Work to complete: List the four power consumption figures in mA that the forum post on the ESP8266 without RF gives, in order of appearance, each with the hardware it belongs to and the clock speed if one is stated.

ESP8266 Sans RF

Anything not related to STM32
Post Reply
User avatar
mrburnette
Posts: 1829
Joined: Mon Apr 27, 2015 12:50 pm
Location: Greater Atlanta
Contact:

ESP8266 Sans RF

Post by mrburnette » Tue Apr 19, 2016 2:51 pm

20160507: Title changed after someone noticed I had mistyped as ESP8622 :oops:

I became obsessed last week with the thought that the very cheap ESP8622 could be useful if it did not have RF consuming so much power.

Crazy? Probably: but playing around with the idea and finding a very easy mechanism for disabling the RF section to drop the power consumption, I am now finding that a non-RF ESP8622-12E module in the NodeMCU form factor is only taking 20mA at 80MHz and under 40mA (30'ish) at 160MHz. That is pretty remarkable for the cost.

The specific unit I am using in my test is this one - excepting that I paid $3.11 with free shipping.

So what kind of performance does $3 and pennies provide? I am working on more examples, but I took an STM32duino example I ported from the 8-bit AVR world which was written by the renown Nick Gammon and I ported the STM32 port to ESP8266. Adding a single unsigned long var to time a single pass of the program, this is the results on the STM32duino Maple Mini with bootloader 2.0 and the power consumption was 40+mA

Code: Select all

Prime Number Generator
Number of primes in prime table = 53
Last prime in table =  251
Calculating primes through 63001

Total microseconds  = 199887 uS
Using the same programming logic with minor modifications to the ESP8622 set for 80MHz with power consumption 20+mA

Code: Select all

@80MHz

Prime Number Generator by Nick Gammon
ESP8266 port by Ray Burnette
Number of primes in prime table = 53
Last prime in table =  251
Calculating primes through 63001

Starting uS timer now... uS = 3619257
Sketch terminating.

Listed entries:
Sc2Ge2S5 (space group P-3m1) | HSE06 | calculated lowest direct band-gap energy E_dir 1.377 eV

DFT results

DFT-r2SCAN run on O5 Pa1 Tc1 (space group C2/c, #15) finished: plasma frequency = 1.20 eV, rms Fermi velocity = 1.58 ×10⁵ m/s, resistivity times mean free path = 59.7 ×10⁻¹⁶ Ω m², lowest plasma frequency = 1.00 eV, highest plasma frequency = 1.39 eV, resistivity times mean free path along best axis = 44.8 ×10⁻¹⁶ Ω m²
DFT-r2SCAN run on Ca5 Pt2 Sn5 (space group C2/m, #12) finished: plasma frequency = 3.35 eV, rms Fermi velocity = 4.61 ×10⁵ m/s, resistivity times mean free path = 22.2 ×10⁻¹⁶ Ω m², lowest plasma frequency = 2.92 eV, highest plasma frequency = 3.84 eV, resistivity times mean free path along best axis = 17.3 ×10⁻¹⁶ Ω m²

- AlCr4CuTe8 (No. 216), +1.2% [110] uniaxial strain: PBE net magnetic moment 0.85 μB/atom
- Pb2Co2RuMn (No. 164), +0.75% [1-100] uniaxial strain: PBEsol net magnetic moment 0.93 μB/atom
- CdCl2-type NiCl2 (No. 166), (0001)-plane biaxial strain: -3%, cell clamped out of plane: PBE+D3(BJ) net magnetic moment 0.67 μB/atom
- TiMnO3 (No. 161): BLYP net magnetic moment 0.00 μB/atom
- Ru2ReSi (No. 225), fixed CrRu2Si cell: PBEsol net magnetic moment 0.21 μB/atom
- CsCl-type MnPt: r²SCAN (remark: not the ground state) net magnetic moment 2.33 μB/atom
- NiPdGe2Co4O8 (C2/m): PBE net magnetic moment 0.03 μB/atom
- VTaSe4 (P-6m2), -1% biaxial strain in the (0001) plane: r²SCAN net magnetic moment 0.16 μB/atom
| Formula | Space group | Case | observed | Theory | Computed band gap E_g [eV] |
|---|---|---|---|---|---|
| AlBN2 | R3m | +1% biaxial strain in the (0001) plane | - | PBEsol | 3.10 |
| orthorhombic TiBaO3 | - | +2.4% biaxial strain parallel to (100), zero out-of-plane strain | unstrained TiBaO3 (tetragonal, P4mm): band gap 3.26 eV (298 K) | HSE06 | 4.10 |
| Ga3Al3Sb5P | P3m1 | - | - | SCAN | 0.00 |
| CuAu-I-type MnPt | - | - | band gap 0 eV (metallic, no gap) | PBEsol | 0.00 |
| BiLiSe2 | P4mm, tetragonal | - | - | PBE | 0.35 |
| V2SeS | C2/m | -0.75% uniaxial strain along [010] | - | PBEsol | 0.00 |
| LiNa5F6 | C2/m, monoclinic | uniaxial ε_[100] = -1.5%, ε_⊥ = 0 | - | HSE06@PBE | 8.56 |
| Pt2SSeTe2 | Pm | +2% biaxial strain in the (001) plane, other dimensions held | - | rev-vdW-DF2 | 0.00 |
| BaCsI3 | Pm-3m, cubic | - | - | B3PW91 | 4.74 |
| O3-CoNaO2 | R-3m, rhombohedral | uniaxial strain ε = +2.4% along [1-100] | - | vdW-DF2 | 0.80 |
| Sr2Cl2BrI | R3m, rhombohedral | - | - | PBEsol | 4.09 |
| W3Ta | Ama2, orthorhombic | - | - | PBE+SOC | 0.00 |
| SnGe3Se4 | Pm, monoclinic | uniaxial strain ε = -1.5% along [010] | - | GLLB-SC | 1.11 |
| Cd2AsI | R-3m, rhombohedral | biaxially strained by -1% in the (10-10) plane | - | PBEsol | 0.00 |
| Ta2MgO6 | P42/mnm, tetragonal | under 12 GPa | Ta2MgO6 (P42/mnm): optical gap 4.28 eV (at an unstated temperature, from the absorption edge in transmission, on a single crystal) | HSE06@PBE | 4.96 |
| VAsF | Cmmm, orthorhombic | - | - | HSE03 | 0.00 |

Simulation summary

MS2 run on C14 YOs2 (P63/mmc) finished: magnetic moment = 0.0 μB/atom
r²SCAN0 run on pyrite-type manganese ditelluride (Pa-3) finished: cell parameter a = 7.015 Å [experiment: a = 6.95 Å (C2 (pyrite type), diffraction)]
vdW-DF3-opt2 run on full-Heusler Co2TiGa finished: magnetic moment = 0.2 μB/atom [experiment: saturation moment per atom = 0.2 μB (L2_1)]
r2SCAN meta-GGA run on orthorhombic LaNi12B6 (Cmc2_1) finished: cohesive energy E_coh = 5.51 eV/atom
vdW-DF2 run on cubic perovskite potassium metatantalate finished: rigidity modulus μ of the isotropic aggregate = 117 GPa, Young's modulus (isotropic average) = 287 GPa, ν (polycrystalline) = 0.231, elastic stiffness constant C11 = 385 GPa, elastic stiffness constant C12 = 73.9 GPa, elastic stiffness constant C13 = 73.9 GPa [experiment: shear modulus = 124 GPa, Young's modulus = 316 GPa, Poisson's ratio = 0.27, C11 = 393.6 GPa, C12 = 102.7 GPa (cubic perovskite, single crystal, Brillouin scattering)]
BLYP run on Ag2CrO4 (Pnma) (remark: it relaxed far from the starting structure) finished: computed bandgap energy = 1.4 eV [experiment: band gap = 1.75 eV]
HSE06 hybrid DFT run on cubic LaTi2Al20 (Fd-3m) finished: V/N = 17 Å³ per atom [experiment: volume = 17.52 Å³/atom (298 K, diffraction)]
r²SCAN+D3 run on cubic cobaltosic oxide (remark: D3 may have made this false) finished: ΔE_f = -1.4 eV/atom [experiment: formation enthalpy = -892 kJ/mol (298 K, thermochemical tables)]
r²SCAN+rVV10 run on A-lanthanum sesquioxide finished: cell parameter a = 3.929 Å, c = 6.075 Å [experiment: a = 3.93, c = 6.139 Å (powder X-ray diffraction)]
GGA-PBE run on tetragonal zinc indium telluride (ZnIn2Te4) (I-4) finished: computed bandgap energy = 0.8 eV [experiment: band gap = 1.4 eV (indirect, photoconductivity)]
optB86b-vdW run on CsCl-type CsI (Pm-3m) finished: ΔE_f = -1.6 eV/atom [experiment: formation enthalpy = -336.7 kJ/mol, or -1.745 eV/atom (B2, 298 K)]
GGA-PBEsol run on Na5Al3F14 (P4/mnc) finished: computed bandgap energy = 6.6 eV
AM05 run on chalcopyrite ZnSiP2 (I-42d) finished: V/N = 19 Å³ per atom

Solution below:
- 20mA: non-RF ESP8622-12E module in the NodeMCU form factor, at 80MHz
- under 40mA (30'ish): the same non-RF ESP8622-12E module, at 160MHz
- 40+mA: STM32duino Maple Mini with bootloader 2.0, no clock speed stated
- 20+mA: ESP8622, set for 80MHz